Do you have a “go to” spot in Kalamazoo?
Other than Gazelle, I love to run on the Kal-Haven Trail; that’s my go-to spot for running. I love to walk or bike on the Kalamazoo River Valley Trail with my wife, which is awesome. And I love the Nature Center.
What is the history of Run Camp?
11 years ago, Blaine Lam and I were out on a run, and we were talking about how we could build more participation for the Borgess Run. We thought that people needed to train through the winter together, and that could possibly build more participation.
We had a stretch goal of about 4,000 people in the Borgess Run. The Borgess Run had just turned into a half marathon at that time. We started run camp and had just over 100 people our first year, and it’s grown every year since.
This year, we have almost 100 team leaders, so we are expecting over 1,000 run campers. One of the great things about Run Camp is not that it’s big, but that is has the small groups. We have co-team leaders with groups of 20-15 people that become a little family and support each other through the week and every Saturday morning. And that’s the magic of it; the people who support those pace teams are truly amazing.
Then there’s the structure, organization and discipline of it. We have people out on the course handing out water, we have food at the end, we have aid stations; our volunteers make it happen. And because of all of that, we’re the biggest training group in the nation.
It’s cool because you add in the other local running groups who are training through the winter – some have spun off from Run Camp to start their own groups. That’s what I call Run Camp Nation! It’s amazing – you look anywhere, and there’s a group of people out running. I’m really proud of run camp.
If Gazelle Sports could speak, what would it say?
Gazelle Sports wants to enable all people in our community. We are trying to not just be our own little bubble. We want to help change people’s lives through movement. We’re doing some things with different groups, churches, neighborhoods, and schools that are unique and new.
We are launching ‘On the Move Kalamazoo’, which will be announced in 2014. It’s a coalition of organizations led by Gazelle Sports and Western Michigan University. With this program, we are going to be able to look at measurables surrounding our community’s health as it’s related to the American Fitness Index.
Another thing is over the summer, we went through a long, difficult certification process to become a B Corporation. A B Corporation is about financial transparency, creating meaningful work for employees, community engagement, and environmental stewardship. We are very excited to be a part of 900 corporations across the country that value these important factors.
When you were younger, what did you want to be when you grew up?
First, I wanted to be a pirate; I liked the whole pirate thing early on. As I got older, I clicked into this whole science thing and I wanted to be a doctor, and be engaged in supporting people’s health. That was the dream, until I decided I was sick of school, and luckily, I was able to create my own environment where I still got to do that!
What kind of advice would you give a first time marathoner?

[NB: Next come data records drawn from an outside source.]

Computed values

Crystal  Space group  System  Method  Result
orthorhombic AuLaCaSi3  Amm2  -2.25% biaxial strain in the (001) plane  DFT-r2SCAN  maximum first-shell La–neighbour separation r_max 3.315 Å; (001) out-of-plane strain 1.352 %
La2NiO4  Fmmm  -  DFT-r2SCAN  maximum first-shell La–neighbour separation r_max 2.786 Å
LaSO  Cmce  -0.75% biaxial strain in the (001) plane  DFT-r2SCAN  maximum first-shell La–neighbour separation r_max 2.424 Å; (001) out-of-plane strain 0.548 %
orthorhombic LaKSi4  Pmmm  +2% biaxial strain in the (100) plane  DFT-PBE  maximum first-shell La–neighbour separation r_max 3.428 Å; (100) out-of-plane strain -0.928 %
monoclinic Y2La4O9  C2/m  -2.25% biaxial strain in the (100) plane  DFT-r2SCAN  maximum first-shell La–neighbour separation r_max 2.994 Å; (100) out-of-plane strain 2.712 %
LaSb2  Cmcm  -  DFT-PBEsol  maximum first-shell La–neighbour separation r_max 3.653 Å
orthorhombic lanthanum lutetium oxide  Pnma  -  DFT-PBEsol  maximum first-shell La–neighbour separation r_max 3.029 Å
orthorhombic NbLa3O7  Cmcm  -1.5% uniaxial strain along [100]  DFT-PBE  maximum first-shell La–neighbour separation r_max 2.750 Å; ⟨ε⊥⟩ 0.571 %
triclinic LaB2O4Cl  P-1  at 12 GPa  DFT-PBEsol  maximum first-shell La–neighbour separation r_max 2.635 Å; relative volume change -11.99 %
monoclinic La4N3F3  P2/m  -4.5% biaxial strain in the (001) plane  DFT-PBE  maximum first-shell La–neighbour separation r_max 3.040 Å; (001) out-of-plane strain 6.457 %
monoclinic Zn2Ag2LaNa  Cm  +1.6% uniaxial strain along [010]  DFT-PBEsol  maximum first-shell La–neighbour separation r_max 3.782 Å; ⟨ε⊥⟩ -0.497 %
monoclinic AlScLa2O6  C2/m  -1.5% biaxial strain in the (100) plane  DFT-r2SCAN  maximum first-shell La–neighbour separation r_max 2.525 Å; (100) out-of-plane strain 1.255 %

Here’s a few things. Number one, you don’t want to build up too fast. You don’t try to run as far as you can, and should start with the easier, lower mileage program. Rest days or cross training days are critical. And on the event day, you definitely want to know your pace; that’s the biggest thing. You’ll be in great shape and you’ll want to go too fast too soon and can easily burn out. Those are the three big things.